═════ TEXT EXCERPT

Hi,
cmake (26.5 and also 30.3) seem to fail searching for the cuda toolkit when it is symlinked by ubuntu’s update-alternatives
. More precisely, I have this sample project cmakelists.txt from CLion:
cmake_minimum_required(VERSION 3.24)
project(xmimir CXX CUDA)
set(CMAKE_CUDA_STANDARD 20)
message(STATUS "CMAKE_CUDA_COMPILER: ${CMAKE_CUDA_COMPILER}")
message(STATUS "CUDAToolkit_ROOT: ${CUDAToolkit_ROOT}")
find_package(Threads REQUIRED)
find_package(CUDAToolkit REQUIRED)
add_library(xmimir STATIC library.cu)
set_target_properties(
xmimir
PROPERTIES
CUDA_SEPARABLE_COMPILATION ON
)

══════════

**WORK ITEM:**
Using the text excerpt on cmake and the cuda toolkit, decide whether each statement agrees with it. Reply yes or no to each and quote the deciding words exactly. (a) The sample project's cmakelists.txt comes from CLion. (b) The line that sets CMAKE_CUDA_STANDARD gives it the value 17. (c) The library xmimir is added as STATIC.

═════ DATA BELOW

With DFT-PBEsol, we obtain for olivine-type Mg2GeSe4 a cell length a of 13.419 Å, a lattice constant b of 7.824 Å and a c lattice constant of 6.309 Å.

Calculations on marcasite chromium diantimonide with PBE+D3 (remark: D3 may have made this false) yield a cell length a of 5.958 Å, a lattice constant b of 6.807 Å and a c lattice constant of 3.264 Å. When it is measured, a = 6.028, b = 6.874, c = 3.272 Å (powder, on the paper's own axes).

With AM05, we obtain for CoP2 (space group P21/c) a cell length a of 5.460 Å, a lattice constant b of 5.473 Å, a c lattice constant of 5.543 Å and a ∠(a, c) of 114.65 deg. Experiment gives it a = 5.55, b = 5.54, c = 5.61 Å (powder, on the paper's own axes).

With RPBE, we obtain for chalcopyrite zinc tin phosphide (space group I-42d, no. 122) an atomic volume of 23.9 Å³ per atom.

══════════

**EXERCISE SOLUTION:**
(a) Yes: "I have this sample project cmakelists.txt from CLion"
(b) No: "set(CMAKE_CUDA_STANDARD 20)"
(c) Yes: "add_library(xmimir STATIC library.cu)"